Time Enough for Love: Heinlein’s Work
Time Enough for Love: Heinlein’s Work


I have started this task of reviewing every book I have read since childhood. It is a ridiculous notion. I can’t remember every book I have read. Just now, I thought of one; a bear, and I am pretty sure an otter, has an adventure or two (no, it’s not what you’re thinking). I think it was a series. I loved the books, but they were paperback, and I trashed them in a fit of organization. Still, I am an author now. The Fundamentals is moving to publication, and as for sharing my love of the written word I have been mum.
Reviewing my list, I decided that grouping the historical works by author would save time. Another problem with dredging up memories of old books is the desire to read them again before putting a finger on the keyboard. No problem, I have decided to cheat. I will piece together recollections from what others have said and make up the rest.
Unfortunately for me, I was born about thirty years too soon. The endless parade of science fiction, fantasy, and superhero material available today would be a feast for my preteen and teenage self. For me, midafternoon reruns of Star Trek and Lost in Space, were the extent of SF on television and mass-market paperbacks from authors like Asimov, Clarke, and Heinlein were dug from the bottom of grocery store bookshelves.
Asimov, Clarke, and Heinlein are the triumvirate authors of my childhood. Their works are mostly a snore. Of the three, I enjoyed Asimov’s the most as a teenager, and Heinlein’s work as an adult.
A Heinlein Book I Couldn’t Put Down
Sometime after my high school graduation, I found a hardcover, large print edition of Job: A Comedy of Justice on clearance at a mall bookstore. I flipped through the pages, got a chuckle on one, and decided the price was within my limited budget.

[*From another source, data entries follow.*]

# A fitted model's guesses for known or invented materials (not calculations)

According to ML-HSE06, on the structure from r2SCAN+rVV10, rhombohedral ZnGa4Sb4Te (R3) has an electronic permittivity in HSE06 of 12.8. At the ML-HSE06 hybrid DFT level, orthorhombic Li2Al2FeH10 (Cmc21) shows an electronic permittivity of 3.69. According to ML-r2SCAN meta-GGA, trigonal FeIn2S4 (P-3m1) has an electronic permittivity of 6.57. At the ML-HSE06 hybrid DFT level, orthorhombic MgFe2O4 (C2221) shows an electronic permittivity of 4.83. At the ML-r2SCAN meta-GGA level, monoclinic BeCO3 (Cc) shows an electronic permittivity by r2SCAN of 2.48. At the ML-HSE06 hybrid DFT level, tetragonal CaLa2Cu2O6 (I4/mmm) shows an electronic permittivity of 4.87. According to ML-HSE06 hybrid DFT, LaInSi3Se11 (Pnn2) has an electronic permittivity of 5.95. At the ML-HSE06 hybrid DFT level, monoclinic RbTh2(PO4)3 (C2/c) shows an electronic permittivity of 3.02. According to ML-HSE06 hybrid DFT, rhombohedral Rb15Y4Sc6Br45 (R-3c) has an electronic permittivity of 3.04. At the ML-HSE06 hybrid DFT level, monoclinic Tb2ZnSe4 (P2/m) shows an electronic permittivity of 6.26. At the ML-HSE06 hybrid DFT level, monoclinic SrV6Si3Ag2Se4S12 (P2) shows an electronic permittivity of 7.52. According to ML-r2SCANh, monoclinic Na2Ti6O13 (C2/m) has an electronic permittivity of 4.42. At the ML-HSE06 hybrid DFT level, tetragonal SrCaAl2Ge2N6 (I4/mmm) shows an electronic permittivity of 4.62. At the ML-HSE06 hybrid DFT level, triclinic Ba4AlInAg2S8 (P-1) shows an electronic permittivity of 5.10. At the ML-r2SCAN meta-GGA level, monoclinic Sr7Mg5Pt4O18 (Cm) shows an electronic permittivity by r2SCAN of 4.66. According to ML-r2SCAN meta-GGA, cubic GaAl3Sb4 (P-43m) has an electronic permittivity by r2SCAN of 11.4. According to ML-HSE06 hybrid DFT, orthorhombic BaNb2Xe5F22 (Fmmm) has an electronic permittivity of 2.29. According to ML-HSE06 hybrid DFT, orthorhombic Mg6TiPd3O14 (Cmc21) has an electronic permittivity of 4.96. At the ML-r2SCAN meta-GGA level, monoclinic Ba3AlN3 (P21/c) shows an electronic permittivity by r2SCAN of 6.55. According to ML-HSE06 hybrid DFT, trigonal LaZn3SbMo2O12 (P3m1) has an electronic permittivity of 3.92. According to ML-r2SCAN and r2SCAN+rVV10, P2RuRhS2 (P-1) has an electronic permittivity of 16.8. According to ML-HSE06 hybrid DFT, cubic CuCo4GaS8 (F-43m) has an electronic permittivity of 10.6. According to ML-r2SCAN meta-GGA, monoclinic CaNbO4 (P21/c) has an electronic permittivity of 4.31. According to ML-HSE06 hybrid DFT, cubic La2(CO3)3 (I213) has an electronic permittivity of 2.77. At the ML-r2SCAN and r2SCAN+rVV10 level, monoclinic Al4As2Se3 (Pc) shows an electronic permittivity of 6.34. At the ML-r2SCAN meta-GGA level, rhombohedral YCu3S3 (R-3) shows an electronic permittivity by r2SCAN of 8.8. According to ML-HSE06 hybrid DFT, InWO4 (P21) has an electronic permittivity of 5.82. At the ML-r2SCAN+U and HSE06 level, KV2O4(SeO3) (Pnma) shows an electronic permittivity of 3.34. At the ML-r2SCAN and r2SCAN+rVV10 level, orthorhombic CsGdMnS3 (Cmcm) shows an electronic permittivity of 4.67. At the ML-r2SCAN meta-GGA level, triclinic Mg3Ga3N5 (P1) shows an electronic permittivity by r2SCAN of 5.10. According to ML-r2SCANh, orthorhombic Cu3SnO4 (Pnnm) has an electronic permittivity of 5.52. At the ML-HSE06 hybrid DFT level, monoclinic Sr3Cu2Ru3F21 (C2/c) shows an electronic permittivity of 2.62.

Properties predicted by machine learning for known or invented materials.

Q: What does ML-r2SCAN+U and HSE06 give for NiCoVO5 (C2/c)?
A: The birefringence Δn is 0.261.

Q: What does ML-HSEsol, of the electrons alone, at long wavelengths give for ordered Mg0.25Cd0.75Se (Amm2)?
A: The birefringence Δn is 0.006.

Q: What does ML-r2SCAN give for pyrochlore Y2Mo2O7?
A: The birefringence Δn is 0.000.

Task: estimate the ML-r2SCAN, of the electrons alone, at long wavelengths result for the radium hafnium zirconium oxide Ra2HfZrO6 (Pm).
Answer: birefringence Δn 0.007

Task: estimate the ML-r2SCAN result for the strontium palladium fluoride SrPdF6 (R-3).
Answer: birefringence Δn 0.032

Q: What does ML-HSE06 give for the erbium cobalt oxide Er2Co2O7 (Pmn2_1)?
A: The birefringence Δn is 0.129.

Q: What does ML-HSE06 give for the palladium selenide PdSe2 (C2)?
A: The birefringence Δn is 1.071.

Q: What does ML-HSE06 give for CdSrCa2Sb2O (I4mm)?
A: The birefringence Δn is 0.156.

Task: estimate the ML-r2SCANh, of the electrons alone, at long wavelengths result for the barium calcium manganese telluride Ba3Ca3MnTe7 (Cc).
Answer: birefringence Δn 0.023

Task: estimate the ML-HSE06, on the structure from r2SCAN, of the electrons alone, at long wavelengths result for Sr2Mn15In3Te3O42 (P-4).
Answer: birefringence Δn 0.185

Task: estimate the ML-r2SCAN+U and HSE06 result for Ba5Sb3O12F (P6_3/m).
Answer: birefringence Δn 0.013

Q: What does ML-HSE06 give for Sr2InAsO6 (I4/m)?
A: The birefringence Δn is 0.008.

Task: estimate the ML-HSE06 result for triclinic SmBO3.
Answer: birefringence Δn 0.106

Task: estimate the ML-r2SCAN, of the electrons alone, at long wavelengths result for ordered Ga0.875Al0.125As (F-43m).
Answer: birefringence Δn 0.003

Q: What does ML-r2SCAN and r2SCAN+rVV10 give for the strontium radium arsenide Sr2RaAs2 (Ibam)?
A: The birefringence Δn is 0.165.

Q: What does ML-HSE06 give for K3B6O10Cl (R3m)?
A: The birefringence Δn is 0.046.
ML-DFT-r2SCAN predicts that tetragonal Ca2SeTe (No. 123) (T = 300 K) has an isotopically pure lattice thermal conductivity of 8.9 W/(m K). ML-r2SCAN+rVV10 gives triclinic Cs2TlGaSb2 (No. 2) (temperature: 300) a mean lattice thermal conductivity with one isotope of each element at 300 K by the Boltzmann equation in r2SCAN of 0.39 W/(m K).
Estimates, from a fitted model

Each compound, then its ML-estimated room-temperature thermal conductivity [W/(cm K)]
Mn0.97Fe0.02Mg0.004Li0.001CO3: 0.0459
Cu0.68Ag0.3InSe0.25Te1.75: 0.0117
ZnGeP1.41As0.59: 0.117
Rb2HgSb4S8: 0.0065
Ga7KMn3S14: 0.0239
S6Mn3Ge2: 0.0238
Al2Co: 0.320
Ca1.008Mg0.984Fe0.005Mn0.0029B0.0002C2O6: 0.057
Sn0.97V0.03S2: 0.0379
cubic CuAl0.8Sn1.2S4 [Fd-3m]: 0.0159
ErNiP: 0.133
P2Pb4S6O21: 0.0110
hexagonal Ca4.84Nd0.16As3O12F [P63/m]: 0.0217
Fe2As0.8P0.2: 0.0446
Tl2FeC4O4: 0.0231
Al0.2Ga0.8AgTe2: 0.0102
PNaS2: 0.0194
Sc0.62Yb1.38Si2O7: 0.0396
Sr3Si2S7: 0.0131
SbO: 0.0354
RbAs2GaO7: 0.0248
Nd2.964Pb0.036Fe5O12: 0.0442
TiNiP: 0.083
FeBiSe: 0.0250
Ba3Ta4O13: 0.0250
Sm2Zr2S7: 0.0106
CoI3: 0.0108
Yb3In5O12: 0.060
Zn2Bi2Yb: 0.0192
Ca6CdSiAs2P4: 0.0141
Yb2Zr2O5Se2: 0.0308
Sc0.05Hf0.95RuAl: 0.105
Within ML-r2SCAN, Sr10Ni2Bi2Au5 (I4/mcm, tetragonal) is found to have an unscreened plasma frequency of 1.70 eV. Within ML-r2SCAN, Zn2Si2As3P (C2, monoclinic) (temp. 300 K) is found to have a κ_lat without phonon-isotope scattering of 21.6 W m⁻¹ K⁻¹.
## Rb$_3$Co$_2$F$_7$ (C2)
ML-r2SCAN+U results
elastic anisotropy (universal index): 0.222

## TiB$_4$O$_2$P$_4$ (P$\bar{1}$), neutral vacant P site
ML-DFT-r2SCAN results
change in net magnetic moment per vacancy: 0.285 μ_B

## SrAg$_2$Se$_2$ (P$\bar{3}$m1)
ML-DFT-r2SCAN results
electron DOS mass m$_{de}$: 0.142 m0

## K$_3$Cu$_3$As$_2$ (R$\bar{3}$m)
ML-r2SCAN+rVV10 results
vibrational Helmholtz free energy at 200 K: -10.6 meV per atom

## MnBeCr5Ga6Cu (I-4m2)
ML-DFT-r2SCAN results
spin polarization at E$_F$: -4 %

## Sm$_3$Si$_2$O$_7$I$_3$ (P2$_1$)
ML-DFT-r2SCAN results
vibrational Helmholtz free energy at 50 K: 63.5 meV per atom

## Cu2HgSiAu2S2 (Fmm2)
ML-DFT-r2SCAN results
largest squared electromechanical coupling factor for thickness-shear vibration: 5.3 %

## Pd$_{14}$AlSn (P4/mmm)
ML-DFT-r2SCAN results
ρ$_0$ × λ: 10.6 ×10⁻¹⁶ Ω m²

Estimates, from a fitted model

Columns: ML-estimated forbidden gap [electron-volts]; ML-estimated enthalpy of formation [eV/atom]
Gd2O21Sn2Ta2Tm6 4.6 -3.47
ScI3 2.8 -1.40
Na12S2Se11Tl6Zn4 1.9 -0.89
Ga2S2Te 2.5 -0.81
Br3Cd3CeCl6 3.6 -1.62
CaPd0.05Co0.95OS 1.6 -1.85
B4Cu2O11Tm2 2.9 -2.67
Sc3In0.5Al0.5S6 2.2 -1.89
Ga4GeTe7 1.1 -0.43
I0.95Br0.05O3 3.1 -0.20
Li0.18Zn0.82Ge1.1Ga0.9P3 1.9 -0.33
CsEr0.95Tb0.05Se2 3.0 -1.98
Ag2F2O6S2Zr 3.5 -1.82
Ba0.91Ca0.09SnO3 3.5 -2.59
Ca1.8Sr0.2Y2Cu5O10 1.4 -2.16
As2K2Na2Se6 2.0 -0.79
ClHg4Mo2O9Pr 2.7 -1.65
VCl2.82I0.18 1.9 -1.45
Li0.6Sn2As1.99Sb0.01 0.72 -0.25
Cu1.222Ga5.187Se7.571S0.02 1.8 -0.70
Mg0.54Ag0.46Se 1.4 -0.80
CdGdRbS3 3.4 -1.66
BaLu1.7Pr0.3Te4 1.4 -1.67
Br4Pd 1.1 -0.26
Sr3Cu0.4Bi0.6N 0.77 -0.79
K4Ge0.9Sn0.1Se4 2.3 -1.18
La4N1.6P0.4O3 1.8 -2.85
Y2Se3 2.2 -2.14
Lu7RbTe11 1.1 -1.49
B4S2.85O0.15 2.6 -0.51
Ba0.4Ca0.6Tm2O4 5.4 -3.73
Ga1.9Ag0.5S2.5 2.8 -0.83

I remember finishing the book in under a week, laughing at every chapter. I remember reading it a second time because I could not afford another book. I still have the copy. I have not read it again. I tried to give it to a neighbor once. He was suffering from poison ivy and could not work. He wanted something fun to read, but his Christian sensibilities would not let him read Heinlein. Score one for Loki.

Many years later, Time Enough for Love, Volumes 1 & 2 made it to my iPod through my Audible subscription. Time Enough for Love was originally published in 1973. Given its content, I can’t imagine it would have made its way to my small Kansas town. Puritan criticism of the book center on the sexual relations of Lazarus Long. Under various Nom-de-plumes, he sleeps with everyone related to him. He even skips back in time to fall in love with his mother, completing the circle of life, and tying a bow on his long-winded story. I wonder whether the same critics root for Jaime Lannister, tune in for the latest royal scandal, and insist on purebred dogs.
Lazarus’s need to interbreed is part of the Howard Families storyline, a group choosing mates based on their lifespans, all with the goal of producing Woodrow Wilson Smith, the man who would live forever.
If you can get past your puritan outrage at the stories framing, you find a work that meanders like The Brothers Karamazov. It could end with a single sentence, but you don’t want it to. You enjoy the tales from this man’s extended life and want to hear more.
At its core, Time Enough for Love is Heinlein’s framing of several stories he wanted to tell. The tales Lazarus relates could stand on their own as shorts, or even novels. Like Dostoevsky’s Karamazov you know how it is going to end, how it must end, but you enjoy the ride all the same. Unlike The Brothers Karamazov, I have not read Time Enough for Love a second time.
Heinlein’s Influence on Science Fiction
What else I have read by Robert A. Heinlein? He serialized most of his work in magazines and abridged novels before I was born. I imagine my first discovery of his work was in the public library, a compendium of his serialized work, or as a reprint in one of the many issues of Analog or Astounding Stories, my friends kept around. I spent my allowance on comics and the three newsmagazines: Time, Newsweek, and U.S. News and World Report. Don’t judge, I was on the debate team.
The Puppet Masters may have influenced the creation of the orhatea, but only through the Goa’uld of Stargate and not because I have bothered to read the book. I tried to read Starship Troopers, but found the film more entertaining. And there in lies the problem with the triumvirate of science fiction authors we are supposed to worship; many of their stories are boring, with just enough plot to frame the social or technical boundary they were trying to upset.
My biggest criticism of Heinlein is that he suffered from the lazy use of the first-person narrative. A connivence that gives the author permission to limit characterizations to that of the narrator. We never know what the world around Lazarus Long is like without himself being the center of it.
On the other hand, the first-person narrative is perfect for Alex in Job: A Comedy of Justice. Locked into his thoughts, we must suffer his fortunes and misfortunes until he understands that his love for Margrethe is a greater reward than the ones heaven had for him. Maybe that’s the point of Lazarus’s story as well; put away those preconceptions and love.